To undo a bk pull use bk unpull.
WARNING
With one exception, the changes removed by an undo cannot be
restored. Use bk undo with care, if the data was only
present in your repository, when you undo it, it is gone for
good.
If the −s option is not present then bk undo saves a normal BitKeeper patch in BitKeeper/tmp/undo.patch. Only the most recent undo is saved there, i.e., the patch is overwritten each time bk undo is run. To restore the patch try this:
bk takepatch -vvvaf BitKeeper/tmp/undo.patch
There is a a shorthand, bk repatch, which is an alias for the above command.
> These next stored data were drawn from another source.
First-principles data

Compound	System	Functional	Remark	Result
the reaction BH3* → BH2* + H* on Ru(10-15)	-	r2SCAN+rVV10//rev-vdW-DF2	the same calculation in rev-vdW-DF2 missed its lab check	Ea from the adsorbed reactant 0.04 eV; saddle-point energy with respect to the gaseous reactant -3.16 eV
hydrogen-passivated Si(100)-2×1 surface with a single H on every dimer atom	C atom (in C9H17HfN2; bonded to 3 H and N; one of 4 alike) of the adsorbed product of the step Si-H* + HfCp(NMe2)3 → Si-Hf(C5H5)(NMe2)2* + HNMe2, 0.85 nm⁻² coverage	r2SCAN+rVV10	the product may have lower forms	shortest C–H bond 1.09 Å; distance from C to its farthest bonded H neighbor 1.10 Å; C–N bond length 1.45 Å; height relative to the topmost heavy atom of the surface before adsorption 4.3 Å
post-reaction complex of the ligand exchange RhCl3 + AlH(CH3)2 → RhHCl2 + Al(CH3)2Cl in the gas phase	2S+1 = 1	ωB97X-D3(BJ)	-	length of the Rh–Cl bond that is cleaved in the reaction 2.71 Å; Mayer bond index of the Rh-Cl bond that the reaction cleaves 0.29; length of the Al–H bond that is cleaved in the reaction 3.51 Å; Mayer bond index of the Al-H bond that the reaction cleaves 0.00; Rh–H separation for the bond created by the reaction 1.50 Å; MBO(Rh–H) for the bond formed during the reaction 0.93
O-doped wurtzite Al0.75Sc0.25N with O on 6.25% of anion sites and charge-compensating vacancies on 2.08% of cation sites	(0001) film, biaxial strain ε = -2%, one Al35Sc12N45O3 quasirandom cell, no domain walls	DFT (LDA)	the same calculation in r2SCAN+rVV10 missed its lab check	d33,f (clamped film, out-of-plane) 6.04 pm/V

crystal & space group & case & method & remark & result \\
\hline
Al1 Nb1 Ni2(110) surface & P4/mmm, #123 & 9.8 Å film & HSE06 hybrid DFT & doubtful: it includes the strain energy of another functional's geometry & E$_{surf}$ 2.11 J/m^2 \\
Nb3 Se4 & P6$_3$/m, #176 & - & HSE06 hybrid DFT & - & N(E) within ~0.4 eV of E$_F$ 0.305 states/eV per atom \\
Cu1 Pd8 & - & film with its surfaces parallel to the (110) planes, about 12 Å thick ({100} on the underlying cubic axes), with Pt for the outermost Pd & DFT (PBEsol) & - & WF 5.80 eV \\
Ga2Al2AsSb3 & P1 & neutral Ga-on-Al antisite (next to 1 As and 3 Sb), 32-atom cell & mTASK & - & computed largest energy gap near the Fermi level 1.429 eV; computed energy separation between the highest filled and lowest empty states 1.429 eV \\
Ag1 Au1 Ta1 & P4/nmm, #129 & - & PET-MAD-S 1.6 (machine-learned potential) & - & lowest q = 0 optical phonon frequency ν$_{opt}$ (minus sign if imaginary) 38.01 cm-1 \\
Ba2Pt6GeAs & R-3m & - & DFT (PBEsol) & - & formation energy -0.63 eV atom⁻¹ \\
Cu2 Li1 P2 Y1(10$\bar{1}$0) surface & P$\bar{3}$m1, #164 & 10.2 Å film & r²SCAN+rVV10 & - & N(E) within ~0.2 eV of E$_F$ 0.108 states/eV per atom \\
Au1 Pt3(110) surface & Pmmm, #47 & 11.4 Å film & EAM (force field) & - & E$_{surf}$ 1.09 J/m^2 \\
Hf2 Se8 Ta1 Ti1 & P2/m, #10 & antimony atom occupying a selenium lattice site (Sb$_{Se}$) (site 2 of 4), 1 in 16 & SevenNet-l3i5 (machine-learned potential) & doubtful: it includes the strain energy of another functional's geometry & substitutional energy 1.46 eV \\
Co2NiAl & I-4m2 & - & DFT (PBEsol) & - & net magnetization 0.65 μB per atom \\
Al2 C1 & P$\bar{3}$m1, #164 & tin atom occupying an aluminum lattice site (Sn$_{Al}$), 1 in 18 & DFT-LDA & doubtful: it includes the strain energy of another functional's geometry & substitutional energy 1.50 eV \\
VTe4 & P4/nbm & sheet, 2 layers & DFT-LDA & - & WF 5.24 eV \\
V3Ru & Fm-3m & (110) surface, 8.4 Å film & mBEEF & - & WF 4.68 eV \\
RuCoCu & P-3m1 & (10-10) surface, 8.9 Å film & HSE06 hybrid DFT & doubtful & WF 4.36 eV \\
CrCo2 & Cmcm & (010) surface, 12.8 Å film & MEAM (force field) & - & E$_{surf}$ 1.94 J/m^2 \\
Ge2ZrF8 & C2/m & sheet, 1 layer & HSE06 hybrid DFT & - & conduction band minimum below the vacuum level 1.80 eV \\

DFT results

Within hybrid DFT (HSE06), the (100) surface of Cu2WO5 (space group C2/m) (ending in 2 O over Cu, from the bulk band edges) is found to have a valence band maximum below the vacuum level of 7.20 eV.
Within hybrid DFT (HSE06), the (001) surface plane of Tl<sub>2</sub>Cu<sub>2</sub>Hf<sub>3</sub>Se<sub>8</sub> (space group C2/m) (terminated by Se over Hf and Se, from the bulk band edges) is found to have a valence band maximum below the vacuum level of 5.69 eV.
The (110) surface plane of Ag<sub>2</sub>SnTeSe<sub>2</sub> (space group Cmc2<sub>1</sub>) (terminated by AgSnTeSe over Ag, from the bulk band edges) was studied in r2SCAN+rVV10, where its valence band maximum below the vacuum level equals 5.28 eV.
Within hybrid DFT (HSE06), the (101) surface plane of yttrium oxyfluoride (YOF) (space group Pnma) (terminated by F over F, from the bulk band edges) is found to have a valence band maximum below the vacuum level of 7.88 eV.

Simulation summary

At the r2SCAN meta-GGA level, In2Ca2O5 [Pmm2] shows a lowest optical phonon at the zone centre (negative if imaginary) of 81.42 cm⁻¹.
According to DFT (PBE), Ti2SrSnO6 [Fm-3m] has an electron effective mass of 0.58 electron masses.
At the DFT-LDA level, PtGa2 [P4/mmm] shows a volume of 17.4 Å³ per atom. Measurements on PtGa2 (Fm-3m) find a volume of 17.21 Å³/atom (diffraction).
According to PET-OMAD-S (machine-learned potential), ordered NiSi0.25Ge0.75 [Pm] has a volume of 12.8 Å³ per atom.
According to DFT (PBE), InAlN2 [P-6m2] (at 4 GPa) has a computed band gap of 0.75 eV. When Al0.5In0.5N (alloy, wurtzite, P63mc) is measured, the optical gap is 2.56 eV (film, sputtered on sapphire, degenerate n-type 10^20-10^21 cm-3, Burstein-Moss shifted).
According to DFT (PBEsol), AlCoW [P3_112] has a volume of 13.3 Å³ per atom.
At the r2SCAN meta-GGA level, ordered In0.5Al0.5As0.5Sb0.5 [R3m] shows a density of states within about 0.2 eV of the Fermi level of 0.019 states/eV per atom.
At the DFT (PBEsol) level, TaVN2 [P4/mmm] (at 2.5 GPa) shows a lattice constant a of 3.004 Å, a lattice constant c of 4.236 Å, a density of 11.29 g/cm³ and a mean distance to the nearest neighbour of 2.118 Å.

crystal, case, theory, remark, result
bare (0001) face of ruthenium, "bis(ethylcyclopentadienyl)ruthenium adsorbed on a full inhibitor layer of benzotriazole (bound by benzotriazole → C6H5N3*; 1.9 per nm²), less one molecule per cell,, 1.57 nm² cell, gas at 10 Pa", transition-state theory on optB88-vdW//r2SCAN+rVV10, not checked against measurements; with estimated vibrations, "log10 of the equilibrium fractional coverage by the intact molecule, ignoring reactions (250 °C) -0.4"
amorphous SiO2 surface bearing 4.1 OH groups per nm², "MoO2Cl2 adsorbed on a full inhibitor layer of 1,3-diisopropylimidazol-2-ylidene (bound by IiPr + H* → C9H17N2*; 0.7 per nm²), 1.45 nm² cell, gas at 10 Pa", transition-state theory on optB88-vdW//r2SCAN+rVV10, not checked against measurements; one patch of a glass that a learned potential made; the slab has a lower form; with estimated vibrations, "log10 of the equilibrium fractional coverage by the intact molecule, ignoring reactions (400 °C) -2.9"
bare (110) face of tungsten, "MoF6 adsorbed on a full inhibitor layer of acetylacetone (enol) (bound by Hacac → C5H7O2* + ½ H2; 2.7 per nm²), 1.48 nm² cell, gas at 10 Pa", transition-state theory on r2SCAN+rVV10, "not checked against measurements; each molecule is taken to wait as the bound ion; it binds more strongly between the inhibitors; the adsorbed precursor is ionized, so this holds only at about one per cell; with estimated vibrations", "log10 of the equilibrium fractional coverage by the intact molecule, ignoring reactions (400 °C) -1.6"
a-Si3N4 slab terminated by NH2 (4.3 nm⁻²) and NH (4.3 nm⁻²), "tetrakis(dimethylamido)hafnium adsorbed on a full inhibitor layer of acetylacetone (enol) (bound by Hacac + NH2* → C5H7O2* + NH3; 3.4 per nm²), 1.16 nm² cell, gas at 10 Pa", transition-state theory on rev-vdW-DF2//r2SCAN+rVV10, not checked against measurements; one patch of a glass that a learned potential made; the slab has a lower form; with estimated vibrations, "log10 of the equilibrium fractional coverage by the intact molecule, ignoring reactions (250 °C) -11.9"
amorphous HfO2 surface bearing 6.7 OH groups per nm², "tetrakis(dimethylamido)hafnium adsorbed on a full inhibitor layer of chlorotrimethylsilane (bound by SiMe3Cl + H* → SiC3H9* + HCl; 2.5 per nm²), less one molecule per cell,, 1.19 nm² cell, gas at 10 Pa", transition-state theory on r2SCAN+rVV10, not checked against measurements; one patch of a glass that a learned potential made; with estimated vibrations, "log10 of the equilibrium fractional coverage by the intact molecule, ignoring reactions (250 °C) -5.8"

DFT results

[r2SCAN+D3(BJ)] Hf3PtSe8 (space group P-3m1), -1.5% biaxial strain in the (0001) plane: energy relative to the unstrained cell = 5.703 meV/atom, mean in-plane stress, positive in tension = -2.503 GPa
[PBEsol+U] rhombohedral Mg3CuO4 (space group R-3m, No. 166), at the lattice parameters of CdMg3O4: net moment = 0.1 μB per atom
[PBEsol+DMFT] orthorhombic Al5Ag6Ti (space group Cmmm, No. 65), +1% (001) biaxial strain: largest lasting moment of a d shell in the paramagnet = 0.533 μB, largest instantaneous moment of a d shell = 1.753 μB, mass enhancement of the quasiparticles = 1.258
[r2SCAN meta-GGA] HfTi3Mo2Ge4 (space group Amm2): density of states within about 0.2 eV of the Fermi level = 0.334 states/eV per atom
[GW (G₀W₀@r2SCAN)] ScNbO4 (space group I41/a): calculated smallest direct gap = 5.299 eV [experiment: ScNbO4 (P2/c): optical gap = 4.8 eV (from a fit with excitons, not a Tauc plot, at room temperature, by diffuse reflectance, on a powder)]
[vdW-DF-cx] WTi2S2Te4 (space group P3m1) (remark: doubtful: it includes the strain energy of another functional's geometry): energy of formation = -0.6 eV per atom
[SOGGA] monoclinic GaAl2Fe6B6 (space group C2/m, No. 12): density of states within about 0.4 eV of the Fermi level = 0.490 states/eV per atom, spin polarisation near the Fermi level = -9.74 %, largest spin moment on one atom = 1.260 μB
[DFT-LDA] BaVMnP2 (space group I-4m2), -2.25% biaxial strain in the (001) plane: net moment = 0.1 μB per atom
When EuCo2Cd3 (Cmcm) is calculated with PBE+U, the formation energy is 0.08 eV per atom.
When AgCuGa2Se4 (I-4) (+2% (001) biaxial strain) is calculated with DFT-PBEsol (remark: doubtful: the gap is so narrow that the bands may be crossed or inverted), the calculated Eg is 0.03 eV.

DFT results

r2SCAN meta-GGA run on monoclinic HfO2 in P21/c, C on O's site next to interstitial H, on the O site with 3 Hf neighbours at a mean 2.08 Å, net spin 0 μB at charge +3 and 1 μB at charge +2, in a metastable form at charge +2 (remark: it has rearranged away from the named sites; one charge is never the lowest (negative U); from an extrapolated curve; such values missed their lab check) finished: E(q = +2, R_eq of q = +3) − E(q = +2, R_eq of q = +2) = 0.86 eV, Huang–Rhys factor in charge state +2, starting from the geometry of charge state +3 = 26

PBEsol predicts that GeSi2O6 (C222) (+2.4% biaxial strain in the (001) plane) has a calculated smallest direct gap of 4.626 eV.

PW91 gives Al2GaPAs2 (Cm, No. 8) a calculated smallest direct gap of 1.615 eV.

rSCAN predicts that In8SeS4Te3 (Cmm2, No. 35) (remark: doubtful: it includes the strain energy of another functional's geometry) has an energy of formation of -0.46 eV/atom.

r2SCAN0 predicts that VNa2O3 (Cmc21, No. 36) (constrained to the Na2SiO3 lattice) has a calculated band gap of 4.13 eV.

GFN1-xTB (tight binding) gives Ti3HfO8 (Cmmm, No. 65) (biaxial ε_∥ = +3%, (100) plane) a hole mass (harmonic mean over directions) of 0.922 m_e, an energy relative to the unstrained cell of 15.82 meV/atom and a mean in-plane stress, positive in tension of 8.158 GPa.

PET-OMAD-S (machine-learned potential) predicts that Hg3BeS3Se (R3m, No. 160) (remark: without LO-TO splitting) has a top optical phonon of 598 cm-1.

PBE gives L12 Pt3Fe (Pm-3m, No. 221) (remark: not the ground state) a volume of 14.9 Å³/atom. Experiment gives Pt3Fe (Pm-3m) a volume of 14.42 Å³/atom (diffraction).

PBE+D3(BJ) gives Zn3SSeTe (P3m1, No. 156) (biaxial ε_∥ = +0.75%, (0001) plane) a hole mass (harmonic mean over directions) of 0.234 m_e, an energy relative to the unstrained cell of 0.958 meV/atom and a mean in-plane stress, positive in tension of 0.896 GPa.

PBEsol gives galena (PbS) (Fm-3m, No. 225) a volume of 25.7 Å³/atom. Experiment gives it a volume of 25.86 Å³/atom (120 K, diffraction).

HSE06@PBE predicts that Al4P3N (P-43m, No. 215) has a calculated smallest direct gap of 1.431 eV.

LDA gives ZnMgO2 (P3m1, No. 156) a volume of 11.6 Å³/atom.

AM05 predicts that gamma′-Fe4C (Pm-3m, No. 221) (remark: doubtful: it includes the strain energy of another functional's geometry) has an energy of formation of 0.10 eV/atom.

MACE-MPA-0 (machine-learned potential) predicts that Pb2ZrTiO6 (Pmm2) (remark: doubtful: it relaxed to a cell whose proportions differ from the given one's by over 8%; without LO-TO splitting) has a top optical phonon of 739 cm-1.

PBE predicts that GaIn2As3 (C2221, No. 20) has an energy of formation of -0.27 eV/atom.

B3PW91 gives rhombohedral NbKO3 a calculated band gap of 3.97 eV.

PBEsol gives NiPtFeMn (Pmmm, No. 47) (biaxial ε_∥ = -0.8%, (001) plane) a net moment of 0.00 μB/atom.

r²SCAN predicts that perovskite MnTlF3 (constrained to the KMnF3 lattice) has a calculated band gap of 1.65 eV.

PBEsol predicts that Al5GaSb3As3 (P3m1, No. 156) has an energy of formation of -0.22 eV/atom.

MACE-MPA-0 (machine-learned potential) gives Ni4PtPd2Fe (P4mm, No. 99) (+1.5% uniaxial deformation along [001]) a volume of 13.0 Å³/atom.

GW (G0W0 from LDA) gives AlInPAs (Pmm2, No. 25) (at 1 GPa) a calculated band gap of 1.34 eV.

HSE06 predicts that Sr2BiTaO6 (Pmm2) has a calculated band gap of 2.74 eV.

r²SCAN predicts that TiSiO4 (Ima2, No. 46) (at 3 GPa) (remark: doubtful) has a mean electron mass of 6.62 m_e.

PBEsol gives Si2GeSn (P-4m2, No. 115) (+1% biaxial (110) strain at constant perpendicular cell length) (remark: without LO-TO splitting) a top optical phonon of 369 cm-1.

GFN1-xTB (tight binding) predicts that Sn3Si4Ge7 (R3m, No. 160) (R3m configuration, 14% heteroatomic pairs) has a volume of 25.2 Å³/atom.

DFT results

| crystal | space group | functional | static relative permittivity |
|---|---|---|---|
| Cu₂La₂O₅ | No. 55 | r²SCAN+U, with HSE06's ε∞ | 26.0 |
| CaN₃TaZn | No. 9 | HSE06 | 11.6 |
| Ga₄SiTe₄ | No. 82 | HSEsol | 12.2 |
| O₆UW | No. 75 | r²SCAN+U | 36.9 |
DFT results

PET-OMAD-S (machine-learned potential) run on Pd4Ag5 in I4/mmm finished: lowest optical phonon at the zone centre (negative if imaginary) = 109.2 cm⁻¹
SevenNet-l3i5 (machine-learned potential) run on AgAuAl2O4 in P-6m2 finished: lowest optical phonon at the zone centre (negative if imaginary) = 52.74 cm⁻¹
MACE-MPA-0 (machine-learned potential) run on Co4PtNi in Pmm2 finished: lowest optical phonon at the zone centre (negative if imaginary) = 82.39 cm⁻¹
rVV10 run on Hf2SnS5Se in Cm finished: lowest optical phonon at the zone centre (negative if imaginary) = 40.81 cm⁻¹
| Crystal | Space group | System | Functional | Remark | Result | observed |
|---|---|---|---|---|---|---|
| SnGeSi2O8 | Immm | uniaxially strained by -1% along [100] | GGA-PBEsol | - | directionally averaged hole effective mass (harmonic mean) 1.316 mₑ; elastic strain energy 1.358 meV/atom; uniaxial stress (tension positive) -4.487 GPa | - |
| trigonal Se | P3221 | +2.25% shear strain between [1-100] and [0001] | r2SCAN+D3(BJ) | doubtful: it relaxed to a cell whose proportions differ from the given one's by over 8% | electron effective mass 0.22 mₑ | - |
| Y2ZrO5 | Pnma | uniaxially strained by +1% along [001] | GGA-PBEsol | - | cell parameter a 10.57 Å; b-axis lattice constant 3.690 Å; cell length c 11.54 Å; mass density 5.151 g/cm³; ⟨dNN⟩ 2.118 Å; smallest first-neighbour distance of oxygen 1.955 Å | - |
| AuCu3Sn4 | C2/m | -0.8% (001) biaxial strain | CHGNet 0.3.0 (machine-learned potential) | - | elastic strain energy 0.423 meV/atom; mean biaxial stress (tension positive) -0.392 GPa | - |
| Al2SeS | - | sheet | GGA-PBEsol | without LO-TO splitting | maximum zone-center phonon frequency (no LO-TO splitting) 475 cm^-1 | - |
| Ag2VO2F | P-1 | - | PBE+U | - | largest single-site spin moment (m_max) 1.880 μB | - |
| WMo | Cmmm | - | AM05 | - | E_f -0.01 eV atom⁻¹ | - |
| β-manganese dioxide | - | - | GGA-PBEsol | - | cell parameter a 4.376 Å; cell length c 2.831 Å; mass density 5.325 g/cm³; ⟨dNN⟩ 1.867 Å | a = 4.396, c = 2.871 Å (β, rutile type), density 5.026 g/cm³ (pyrolusite, given as specific gravity) |
| Mo3Re7 | P3m1 | P = 5 GPa | GGA-PBEsol | - | N(E) within ~0.2 eV of EF 0.972 states/eV per atom | - |
| anatase hafnium oxide | - | -0.5% (001) biaxial strain | MACE-MPA-0+D3(BJ) (machine-learned potential) | without LO-TO splitting | maximum zone-center phonon frequency (no LO-TO splitting) 593 cm^-1 | unstrained HfO2 (P21/c): highest zone-centre phonon 773 cm⁻¹ (Raman scattering) |
| Pb2SSe | - | sheet, uniaxial strain of +2% in the sheet plane, transverse to the shortest primitive vector, no Poisson relaxation | GGA-PBEsol | doubtful | elastic strain energy 2.623 meV/atom; uniaxial stress (tension positive) 0.883 N/m | - |
| ZnB12C2 | R-3m | - | PET-OMAD-S (machine-learned potential) | - | bulk elastic modulus 198 GPa | - |
| BaSc2SnO6 | R32 | - | rigid-ion Morse (force field) | - | lowest ω_opt(Γ) (< 0 if imaginary) -179.5 cm^-1 | - |
| HfN | Fm-3m | on the lattice of TiN | MACE-MPA-0 (machine-learned potential) | - | Voigt–Reuss–Hill shear modulus 227.2 GPa; Young's modulus E in the Hill approximation 602.4 GPa; single-crystal elastic constant C11 1151 GPa; single-crystal elastic constant C12 288.0 GPa; single-crystal elastic constant C44 143.4 GPa; Poisson's ratio (Hill) 0.326 | unstrained HfN (cubic, Fm-3m): shear modulus 202 GPa, Poisson's ratio 0.25; unstrained HfN (fcc, Fm-3m): Young's modulus 530 GPa |
| GeSiO4 | Cmmm | uniaxially strained by -1% along [001] | GGA-PBE | - | calculated Eg 3.06 eV | - |
| strontium hydride fluoride (SrHF) | F-43m | - | GGA-PBEsol | doubtful | electron effective mass 2.86 mₑ | - |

Computed values

At the PBEsol level, Ni2BiTe (P-6m2) shows a ratio of the highest to the lowest resistivity by direction of 1.36, a phonon-limited resistivity at 300 K along the best direction of 15.57 μΩ cm and a resistivity at 300 K of a square wire 8 nm wide of 27.0 μΩ cm. At the PBEsol level, BaCoIrGe2 (I-4m2) shows a net moment of 0.00 μB/atom. According to r2SCAN+D4, GeSiS4 (P-42c) has a net moment of 0.00 μB/atom. At the r2SCAN level, V2Ga5 (P4/mbm) shows a net moment of 0.00 μB/atom.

Computed values

DFT (PBEsol) gives the (010) face of YNb2O6 in C2/m (slab thickness = 7.6 Å) a calculated energy gap of 0.25 eV.
HISS gives the (100) face of CeNi2Si2 in I4/mmm (slab thickness = 4.0 Å) a work function Φ of 3.90 eV.
r2SCAN+D3(BJ)-ATM gives AgCuAl2S4 in I-42m a mean atomic volume of 19.5 Å³ per atom.
DFT (r2SCAN) predicts that the (11-20) face of Fe3CoNi in R3m (slab thickness = 7.4 Å) (remark: not the ground state) has an electronic density of states near the Fermi level (within about 0.2 eV) of 0.754 states/eV per atom, a spin polarization around the Fermi energy of -64.84 % and a maximum spin magnetic moment on a single atom of 3.157 Bohr magnetons.
DFT (PBEsol) predicts that Sc4Zr in I4/m has a second-order elastic constant C33 of 88.45 GPa, a second-order elastic constant C44 of 43.02 GPa, a VRH Poisson's ratio of 0.287, a polycrystalline longitudinal sound velocity of 5.143 km s⁻¹, an isotropic aggregate V_S of 2.811 km s⁻¹ and a Debye temperature (elastic) of 327.9 K.
hybrid DFT (HSE06) predicts that V2S3 in R-3c has a calculated energy gap of 0.00 eV.
BEEF-vdW predicts that a tantalum atom occupying an aluminum lattice site (Ta_Al) in fluorite-type AuAl2 (sublattice concentration 1/32) (remark: doubtful) has an electronic density of states near the Fermi level (within about 0.4 eV) of 0.340 states/eV per atom.
hybrid DFT (HSE06) gives Cs2SnPbSe6 in P1 (remark: doubtful: it relaxed to a cell whose proportions differ from the given one's by over 8%) a formation enthalpy of -0.67 eV/atom.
[ωB97M-V//ωB97X-D3(BJ)] gas-phase dissociation AlH(iBu)⁻ → AlH⁻ + iBu (remark: not checked against measurements): dissociation energy at 0 K = 2.70 eV
[binary-encounter-Bethe (BEB) theory on Hartree-Fock orbitals with an ωB97M-V threshold] gaseous In(NH3), name: ammineindium (remark: not checked against measurements): electron-impact ionization rate coefficient (Maxwellian electrons, kT = 2 eV) = 4.6e-15 m³/s, electron-impact ionization rate coefficient (Maxwellian electrons, kT = 3 eV) = 1.4e-14 m³/s, electron-impact ionization rate coefficient (Maxwellian electrons, kT = 5 eV) = 4e-14 m³/s, electron-impact ionization rate coefficient (Maxwellian electrons, kT = 10 eV) = 1.1e-13 m³/s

Computed values

When CsYCdTe2Se (Cmcm) is calculated with RPBE, the electron effective mass is 0.37 m_e.
We ran PBE on Ti₂WNiSi₄ (Pm, No. 6) and found that its density of states within about 0.4 eV of the Fermi level is 0.446 states/eV per atom.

Computed values

According to r2SCAN, Fe₂Te₂Tl (space group Cmmm, orthorhombic) has a computed minimum direct energy gap of 0.33 eV.

According to r2SCAN, Ge₂O₆Ti (space group Cmmm, orthorhombic) has a computed minimum direct energy gap of 1.81 eV.

According to HSE06, Bi₃O₆Sm (space group R3, rhombohedral) (remark: 4f levels left out) has a computed minimum direct energy gap of 3.53 eV and a computed electronic band gap Eg with SOC included of 2.98 eV.

At the HSEsol level, K3V4O10(BO3) (space group P3) shows a computed minimum direct energy gap of 3.74 eV, a mass density of 2.92 g/cm³ and an E_compound − E_competing phases of 35 meV atom⁻¹.

According to r2SCAN+rVV10, Ga₂RbTe₃Tl (space group P2/m, monoclinic) has a computed minimum direct energy gap of 1.20 eV.

At the r2SCAN level, O₉Ti₂V₂ (space group C2/c, monoclinic) shows a computed minimum direct energy gap of 1.92 eV.

At the HSE06 level, GaSiSbTe (space group P-6m2) shows a computed minimum direct energy gap of 1.48 eV.

According to HSE06, O₆Pb₂Sn (space group Pnnm, orthorhombic) has a computed minimum direct energy gap of 1.00 eV, a mass density of 8.78 g/cm³ and an E_compound − E_competing phases of 16 meV atom⁻¹.

At the r2SCANh level, FeO₆V₂ (space group C2/c, monoclinic) shows a computed minimum direct energy gap of 1.00 eV, a mass density of 3.42 g/cm³ and an E_compound − E_competing phases of 56 meV atom⁻¹.

At the HSE06 level, Cu₄MgNb₂Te₈ (space group C222, orthorhombic) shows a computed minimum direct energy gap of 1.46 eV.

At the HSE06 level, Mg3ZnO4 (space group Pm-3m) shows a computed minimum direct energy gap of 5.37 eV.

According to r2SCAN+rVV10, In₂Mg₂S₄Se (space group P3̄m1, trigonal) has a computed minimum direct energy gap of 0.93 eV.

According to HSE06+D3, monoclinic InSe (space group C2/m, monoclinic) has a computed minimum direct energy gap of 1.72 eV, a mass density of 6.46 g/cm³ and an E_compound − E_competing phases of -32 meV atom⁻¹. Experimentally, InSe (layered) has a smallest direct gap of 1.42 eV (optical). Experimentally, InSe (phase not stated) has a density of 5.55 g/cm³.

At the HSE06 level, AcCdOP (space group P4/nmm, tetragonal) shows a computed minimum direct energy gap of 2.00 eV.

At the HSE06 level, As₄GeSr₂ (space group I4̄2d, tetragonal) shows a computed minimum direct energy gap of 0.72 eV.

At the HSE06 level, K2HgGeTe4 (space group I-42m) shows a computed minimum direct energy gap of 1.19 eV.

According to r2SCAN+U, ZnCoAl4O8 (space group F-43m) has a computed minimum direct energy gap of 4.23 eV.

According to HSE06, La₂Ni₂O₁₂PbRu₂Sr (space group P1, triclinic) has a computed minimum direct energy gap of 2.26 eV.

According to HSE06, BaLaO₉Si₃Tl (space group P1̄, triclinic) has a computed minimum direct energy gap of 5.46 eV and a computed electronic band gap Eg with SOC included of 5.16 eV.

At the HSE06 level, Cd₄SSe₃ (space group P6₃mc, hexagonal) shows a computed minimum direct energy gap of 1.68 eV.

According to HSE06, monoclinic Gd₂MoO₆ has a computed minimum direct energy gap of 3.46 eV and a computed electronic band gap Eg with SOC included of 3.45 eV. Measurements on it find a band gap of 3.28 eV (powder, absorption edge from reflection spectrum).

At the B3LYP level, CaGe₃Se₄ (space group R3, rhombohedral) shows a computed minimum direct energy gap of 2.41 eV, a computed electronic band gap Eg with SOC included of 2.37 eV, a mass density of 4.27 g/cm³ and an E_compound − E_competing phases of 24 meV atom⁻¹.

According to HSE06, SrCuScTe3 (space group Cmcm) has a computed minimum direct energy gap of 1.22 eV.

According to HSE06, GdNaNbO₇Ta (space group Imma, orthorhombic) has a computed minimum direct energy gap of 2.81 eV.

The bk repatch command can take an optional argument which specifies an alternate patch to reapply.
OPTIONS
−arev Remove all changesets which occurred
after rev. If rev is what you want to have be
top of trunk, use this option.
−f Force the undo to complete if it can. Normally,
undo will prompt with a list of deltas which will be
removed.
−−force−unpopulate If the undo results
in a component being removed, undo will first check that the
component can be found in a gate. Use this option to disable
the gate check and just remove the component.
−q Run quietly; do not list files.
−rrevs Remove the list of changesets
specified by revs. revs must be of the form
r1,r2,r3, etc. and can be either the changeset number or the
changeset key. See bk help terms for more
information.
−s Do not save undone changes as a patch.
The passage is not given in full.